Movie review
November 3, 2017 · 114 min · PG-13
Woke Score
Lower is better
Review
2017 adaptation of Agatha Christie's 1934 novel directed by and starring Kenneth Branagh as Hercule Poirot, who investigates a murder on the snow-stranded Orient Express and uncovers that the passengers are vigilantes delivering justice for the kidnapping and killing of a child. The core story examines law versus personal morality in a classic ensemble whodunit. This version inserts visible racial diversity through reimagined and new non-white characters plus recurring dialogues and subtext that explicitly call out 1930s racism, xenophobia, and far-right attitudes.
Breakdown
These are the editorial factors and ratings behind our score for Murder on the Orient Express.
Woke representation / casting
Prominent non-white casting additions and background swaps (Black actor as key doctor facing explicit racism in interracial relationship; Latino actor as Cuban-American salesman) create clear audience-visible diversity emphasis and partial mismatch with the original novel's homogeneous European/American cast, even in an international train setting.
Woke political dialogue
Characters voice period-specific racist slurs, xenophobic distrust ("not racist but" comments on Cubans), and far-right bigotry, met with direct acknowledgments of prejudice and mixed-race challenges; historical framing only with no modern activist language or lectures.
Identity-driven story themes
Recurring subtext and interactions around racial suspicion, far-right attitudes, and societal barriers to non-white or mixed characters add a noticeable identity layer to the passenger dynamics and mystery, serving as a modern overlay without driving the central vigilante-justice plot.
Western institutional / cultural critique
Limited historical nods to 1930s xenophobia, far-right ideology, and personal impacts of prejudice (including brief colonialism references); presented as era flaws without broader modern systemic attacks on Western institutions, patriarchy, capitalism, or traditional norms.
Woke character or canon changes
Race and nationality reinterpretations plus amalgamations of original characters (English colonel/Greek doctor merged into Black American; Italian salesman changed to Cuban-American) plus new diverse roles inserted specifically to enable racism themes—changes from Christie's 1934 text explicitly discussed as intentional modernization.

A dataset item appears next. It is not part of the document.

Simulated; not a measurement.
{"formula": "CuMn5Se8", "space_group": "F-43m", "property": "magnetocrystalline anisotropy and orbital moments", "method": {"name": "r²SCAN with spin–orbit coupling, by second variation with a local stand-in for r²SCAN's exchange–correlation kernel in the spins' response", "program": "dft", "known_error": "We haven't tested its orbital moments against measurements."}, "notes": ["Orbital moments are means over a site's atoms, within atomic spheres, in second variation, and positive where parallel to the atom's spin.", "The finest k-mesh has 125 points, with 166 empty bands and a smearing of 0.1 eV.", "An element's sites are numbered as they come in the structure.", "The remaining notes are on the crystal's structure and ground state.", "Without a U, r²SCAN can turn an insulating sulfide or selenide with moments into a metal, as r²SCAN did GaV₄S₈ in our tests, though most such metals had no gap in HSE06 either.", "r²SCAN can give a metal moments that are too large, or that the real one lacks, and can choose the wrong order.", "r²SCAN's large moments on Mn made several metals' volumes over 5% too large in our tests."], "caution": "The crystal's structure or ground state is in some doubt; see the notes after the results.", "values": {"anisotropy_constant_MJ_per_m3": null, "spin_magnetisation_T": 0.78, "orbital_moments_μB": {"spins along a": {"Cu": 0.009, "Mn1": 0.012, "Mn2": 0.016, "Se1": 0.012, "Se2": 0.011}}}, "structure": {"cell": {"a": 10.621}, "sites": [["Cu", "4a", 0, 0, 0], ["Mn", "4c", 0.25, 0.25, 0.25], ["Mn", "16e", 0.628, 0.628, 0.628], ["Se", "16e", 0.3843, 0.3843, 0.3843], ["Se", "16e", 0.8691, 0.8691, 0.8691]], "relaxed_in": "r²SCAN", "starting_structure": "a calculated one from the Alexandria database"}, "ground_state": {"method": "r²SCAN", "program": "dft", "energy_above_hull_meV_per_atom": 17, "magnetic_order": "ferromagnetic"}, "notes_on_the_results": {"notes": ["Spin–orbit coupling is added to the collinear state by second variation. In r²SCAN the spin moments within atomic spheres are Cu −0.16, Mn1 4.14, Mn2 3.92, Se1 −0.09, Se2 −0.12 μB.", "The crystal and its order are cubic, so to second order in the coupling no direction is favoured. The fourth-order constant that is left isn't calculated. In a metal it is usually some hundredths of a MJ/m³, but can be much more where an atom has a large orbital moment.", "The remaining notes are on the crystal's structure and ground state.", "The Mn ions lie on a symmetry axis and, by a rough count from the net moment, may have their d level partly filled, and no run started from a Jahn–Teller distortion that alternates from ion to ion. So r²SCAN could have missed a gap that needs such a distortion, or an order of the orbitals or charges."]}, "run_times": {"this_property": ["r²SCAN single point with force-theorem magnetic anisotropy (14 atoms, 5×5×5 k-mesh, spin-polarised): 2.3 min on 4 vCPUs (AMD EPYC)."]}}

Anti-woke backlash and complaints
Scattered reviewer notes that racial elements feel forced or hollow additions absent from the source; complete absence of significant social media firestorms, news headlines, or public debate accusing activist or left-wing messaging. Complaints remain weak and non-widespread.
Creator track record context
Branagh and Green made deliberate, documented choices to diversify the cast and weave explicit racism/xenophobia commentary for added resonance, with Green tying diversity directly to better storytelling and Branagh repeating the approach in sequels; reflects a clear pattern of identity-conscious updating.